▶ [WORK INSTRUCTIONS] Nothing in the entries below may be altered; print them as they stand.

Collected data
★ ★ ★ ★ ★

| compound | space group | case | functional | result | measured |
|---|---|---|---|---|---|
| magnesium mercury zinc telluride (MgHg2ZnTe4) | Pmm2, #25 | - | PBEsol | computed min. direct gap 0.320 eV | - |
| Ca2CdPBi | Cmc2_1, #36 | -2.25% uniaxial strain along [100] | r²SCANh | computed min. direct gap 0.842 eV | - |
| In3Al3P2Sb3As | P1, #1 | - | PBEsol | computed min. direct gap 0.425 eV | - |
| tantalum oxide (Ta2O5) | C2/m, #12 | +3% shear strain between [001] and [010] | HSE06 | computed min. direct gap 4.861 eV; median photon energy of the optical transitions 9.634 eV; energy relative to the unstrained structure 1.196 meV atom⁻¹; τ_shear 0.704 GPa | unstrained Ta2O5 (Amm2): band gap = 4.0 eV (powder, diffuse reflectance) |
| rubidium potassium silver antimonide (Rb2KAg3Sb2) | R-3m, #166 | +2% biaxial strain in the (10-10) plane, other dimensions held | evGW@r²SCAN | computed min. direct gap 2.183 eV | - |
| Ga4Al2P3As3 | Pm, #6 | - | HSE06@PBE | computed min. direct gap 2.031 eV | - |
| VNbO5 | P4/nmm | -0.75% uniaxial strain along [100] | optB88-vdW | computed min. direct gap 1.291 eV | - |
| Ba3V2O8 | R-3m | -2% biaxial strain in the (0001) plane | evGW@r²SCAN | computed min. direct gap 7.411 eV | unstrained Ba3V2O8 (R-3m): band gap = 3.8 eV (powder, diffuse reflectance) |
| palladium tin selenide (PdSnSe3) | C2/m, #12 | - | HSE06 | computed min. direct gap 1.755 eV | - |
| SnC2N2Se2 | P-1, #2 | at 3 GPa | GW (G0W0@r²SCAN) | computed min. direct gap 3.272 eV | - |
| InGa5AsSb5 | P3m1, #156 | +1.2% uniaxial strain along [0001] | PBEsol0 | computed min. direct gap 1.081 eV | - |
| gold bromide (AuBr3) | P2_1/c, #14 | on the lattice of AuCl3 | GW (G0W0@r²SCAN) | computed min. direct gap 1.430 eV | - |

★ ★ ★ ★ ★

▶ [FINISHED TASK]
| compound | space group | case | functional | result | measured |
|---|---|---|---|---|---|
| magnesium mercury zinc telluride (MgHg2ZnTe4) | Pmm2, #25 | - | PBEsol | computed min. direct gap 0.320 eV | - |
| Ca2CdPBi | Cmc2_1, #36 | -2.25% uniaxial strain along [100] | r²SCANh | computed min. direct gap 0.842 eV | - |
| In3Al3P2Sb3As | P1, #1 | - | PBEsol | computed min. direct gap 0.425 eV | - |
| tantalum oxide (Ta2O5) | C2/m, #12 | +3% shear strain between [001] and [010] | HSE06 | computed min. direct gap 4.861 eV; median photon energy of the optical transitions 9.634 eV; energy relative to the unstrained structure 1.196 meV atom⁻¹; τ_shear 0.704 GPa | unstrained Ta2O5 (Amm2): band gap = 4.0 eV (powder, diffuse reflectance) |
| rubidium potassium silver antimonide (Rb2KAg3Sb2) | R-3m, #166 | +2% biaxial strain in the (10-10) plane, other dimensions held | evGW@r²SCAN | computed min. direct gap 2.183 eV | - |
| Ga4Al2P3As3 | Pm, #6 | - | HSE06@PBE | computed min. direct gap 2.031 eV | - |
| VNbO5 | P4/nmm | -0.75% uniaxial strain along [100] | optB88-vdW | computed min. direct gap 1.291 eV | - |
| Ba3V2O8 | R-3m | -2% biaxial strain in the (0001) plane | evGW@r²SCAN | computed min. direct gap 7.411 eV | unstrained Ba3V2O8 (R-3m): band gap = 3.8 eV (powder, diffuse reflectance) |
| palladium tin selenide (PdSnSe3) | C2/m, #12 | - | HSE06 | computed min. direct gap 1.755 eV | - |
| SnC2N2Se2 | P-1, #2 | at 3 GPa | GW (G0W0@r²SCAN) | computed min. direct gap 3.272 eV | - |
| InGa5AsSb5 | P3m1, #156 | +1.2% uniaxial strain along [0001] | PBEsol0 | computed min. direct gap 1.081 eV | - |
| gold bromide (AuBr3) | P2_1/c, #14 | on the lattice of AuCl3 | GW (G0W0@r²SCAN) | computed min. direct gap 1.430 eV | - |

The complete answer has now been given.